A Book for a Haircut?

I sold my novel for a haircut. I collected on the haircut two mornings ago and I must say it was clearly worth it.  For about fifteen minutes afterward, I felt like I was back in my teens when I could get a thrill styling my hair, making myself “prettier” in the mirror, a thrill as wild and satisfying as writing a good story. Now my hair is wavier, lighter, and fuller.

You see, my hair has been carefully sculpted because the hair cutter is also a sculptor. Hair designer, Aaron Poovey, specializes in metal and marble.  He makes marble polar bears 2-1/2 feet tall that you can sit on while you are waiting for your haircut outside his “salon” in  his one-story house in Sebastopol, CA.  In his yard, colored glass and metal sculptures twinkle in the morning sun from where they stand tall on their pedestals and on beds of white stones.

Sitting in the styling chair, I feel special. Because hair is important–or has been for me since I was seven and jealous of one classmate’s long ribboned braids and another’s dark Shirley Temple curls. Going gray in my twenties, I decided natural was best, and for better or worse, that’s what my hair is now. I’ve never paid for a hair cut with my book before. So this is a special event.

In the chair, I notice the small bears of green and brown marble, the miniature spiraling, dancing metal figures perched on chairs and small tables, cluttered countertops and window ledges. Sculptures rest on top of magazines and used paperbacks, framed by hair spray and  “mud” as Aaron describes the gel used to style hair.

Why did I sell my book for a haircut? It was because of what Aaron Poovey said to me when I met him at an “Art at the Source” event at a nearby artist’s house (AKA “art at the source”), produced for the last 17 years by the Sebastopol Art Center.  We were talking about how to succeed in the business of being artists, being fully self-expressed. We were talking about what it takes to be creative, to write a book for example or play music or make a sculpture like that gentle marble polar bear I sat on in Aaron’s front yard, head bending low as if weighed down by melting ice flows and the increasing possibility of extinction.

I mentioned that sometimes friends, family, or anyone else I talk to, tell me they have an idea for a book, or they’ve always wanted to write a book, or they know they can write a book because they’ve been thinking about it for years. They want to know how to go about it, how to publish it, how to make a success of it. “So do I! I’m learning as I go,” I want to say. Still I yearn to launch them on their creative journey, but what guidelines are there?

Here’s what Aaron said and it’s the truth. “When you start out, you don’t know how it will end up. I never know what I’ll make, what the marble will become. It’s an adventure, a process and you have to do the work. Give yourself permission to fail.” Yes, yes, I agree. And again he says, “You have to do the work.”
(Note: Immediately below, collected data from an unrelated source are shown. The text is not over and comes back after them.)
Learned estimates of DFT results (not first-principles results)

We ran ML-r²SCAN on Ni$_{3}$Au$_{2}$Pd$_{3}$ (space group Immm, no. 71) and found that its plasma frequency is 5.16 eV.
When an Al-on-Ti substitution (AlTi) in sillenite-type Bi$_{12}$TiO$_{20}$ is calculated with ML-r2SCAN with HSE06 band edges (remark: further charges may be stable), the (1−/0) defect level above the top of the valence band is 0.49 eV.
When a (11$\bar{2}$0)-oriented surface of La$_{3}$Nb$_{2}$SnAuS$_{12}$ (space group P6$_{3}$, no. 173) is calculated with ML-r2SCAN+rVV10, the E$_{surf}$ is 0.73 J/m^2.
We ran ML-r2SCAN with HSE06 band edges on a P-on-Si substitution (PSi) in Cu$_{2}$TiSiSeS$_{3}$ (space group Cm, no. 8) (remark: further charges may be stable) and found that its (0/1+) defect level above the top of the valence band is 0.82 eV.
We ran ML-r²SCAN on BaPt$_{2}$N$_{2}$ (space group I4/mmm, no. 139) and found that its bulk resistivity at room temperature is 22.6 μΩ·cm.
We ran ML-r²SCAN on the gallium nitride (0001)–Mg$_{2}$Er interface and found that its interfacial energy γ is -1.16 J/m^2.
We ran ML-PBEsol on a (301)-oriented surface of CdTi$_{7}$Ta$_{8}$C$_{16}$ (space group P$\bar{1}$, no. 2) and found that its E$_{surf}$ is 1.62 J/m^2.
When the junction between Zn$_{0.125}$Cd$_{0.875}$S$_{0.1875}$Se$_{0.5}$Te$_{0.3125}$ and aluminum arsenide, coherently strained to (110)-oriented InP is calculated with ML-HSE06 with spin–orbit coupling (remark: this method failed a lab check), the valence band offset of Zn$_{0.125}$Cd$_{0.875}$S$_{0.1875}$Se$_{0.5}$Te$_{0.3125}$ with respect to AlAs is -0.04 eV.
When interstitial H in YN (space group F-43m) is calculated with ML-r2SCAN with HSE06 band edges (remark: further charges may be stable), the (0/1+) defect level above the top of the valence band is 2.42 eV.
We ran ML-r2SCAN+rVV10 on amorphous cobalt-silicon-nitrogen-hydrogen (18 at.% Co, 22 at.% Si, 20 at.% N and 40 at.% H, ρ = 2.526 g/cm³) (remark: a learned potential made the glass) and found that its Young's modulus of elasticity is 168 GPa.
When amorphous Al0.6Zr0.4O1.7 on GaAs is calculated with ML-r2SCAN with hybrid band edges (remark: a learned potential made the glass; this method failed a lab check), the conduction band offset of Al$_{0.6}$Zr$_{0.4}$O$_{1.7}$ with respect to GaAs is 2.05 eV.
We ran ML-r2SCAN+rVV10 on Cr$_{7}$Te$_{8}$ (space group C2/m, no. 12) and found that its compression modulus is 57 GPa.
When monolayer MoSSe (S side down) on ZrC(100) is calculated with ML-r2SCAN+rVV10 with HSE06 band edges (remark: this method failed a lab check), the Schottky barrier to the conduction band is 0.13 eV.
We ran ML-r²SCAN on a dilute Sn solute in Ti (space group P63/mmc) and found that its solution energy relative to the elemental solute is -1.10 eV.
We ran ML-r2SCAN with HSE06's shift on amorphous arsenic-selenium-sulfur (18 at.% As, 60 at.% Se and 22 at.% S) (remark: a learned potential made the glass; this method failed a lab check) and found that its estimated optical band gap E$_{g}$ from the Tauc plot is 1.64 eV.
We ran ML-r2SCAN+rVV10 on amorphous arsenic-selenium (54 at.% As and 46 at.% Se) (remark: a learned potential made the glass) and found that its Young's modulus of elasticity is 16.5 GPa.
We ran ML-r2SCAN+rVV10 on amorphous gallium-silicon-arsenic-tellurium (15 at.% Ga, 7 at.% Si, 25 at.% As and 53 at.% Te) (remark: a learned potential made the glass) and found that its Young's modulus of elasticity is 22.8 GPa.
When Zn$_{3}$Al$_{3}$As$_{2}$PSe$_{3}$ (space group Cm, no. 8) is calculated with an ML model of an optimally tuned hybrid with spin-orbit coupling, the estimated E$_{gap}$ is 2.81 eV.
We ran ML-r²SCAN on the beryllium telluride (110)–gadolinium disilicide interface and found that its interfacial energy γ is -0.41 J/m^2.
When a (001)-oriented surface of Nb$_{8}$CuBi$_{6}$Pt$_{3}$ (space group C2/m, no. 12) is calculated with ML-BEEF-vdW, on RPBE's structures, the CO adsorption energy (BEEF-vdW) is -0.54 eV.
We ran ML-r2SCAN+rVV10 on NdYB2TeC2Se (space group P1) and found that its ΔE$_{f}$ is -0.98 eV per atom.
We ran ML-r2SCAN+rVV10 on 1L-α-In$_{2}$Se$_{3}$ (octahedral indium down) on a nickel disilicide (110) electrode and found that its ideal work of separation (unrelaxed) is 0.71 J/m^2.
When copper germanium telluride (101) [Imm2]/scandium monoselenide (100) [Fm$\bar{3}$m] is calculated with ML-r2SCAN+rVV10 (remark: this method failed a lab check), the W$_{sep}$ is 1.08 J/m^2.
We ran ML-r²SCAN on Zr$_{6}$Rh$_{2}$Si (space group P$\bar{6}$2m, no. 189) and found that its plasma frequency is 2.98 eV.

Aaron has designed a perfect artist’s life; he has no need to create art for money, since hair design, which Aaron began in San Francisco when he was 18, provides a good livelihood. PLUS (and this is what really inspires me) he loans his big pieces to friends and admirers for six months, after which time they can return it, or buy it, or borrow another. He has created his own lucrative fan base irrespective of the traditional marketplace.

All this is music to my ears. So of course I rush away from the spectacular art show in the artist’s house and soon return with my two books. “This is a novel of one family, two worlds and many lifetimes, “I tell him, holding up Sundagger.net. “And here is Dreamers, a dangerous romance of the ’60s. It isn’t for sale yet,” I say as he rifles through my paperbacks.

He doesn’t have fifteen dollars for Sundagger.net and I don’t have the hundreds required to buy the marble bears, but he gives me his business card for a haircut and I give him my book. When I come for the haircut, Aaron says he is enjoying Sundagger.net. He likes the details, the genre–New Age types meet Native American culture is how he described it. I can live with that.

A haircut for a book. My hair looks great. I have his number: 707-829-9848. I’m going to keep going to him. I can check out the still, white marble polar bear. I can sit on it again, if it’s still there.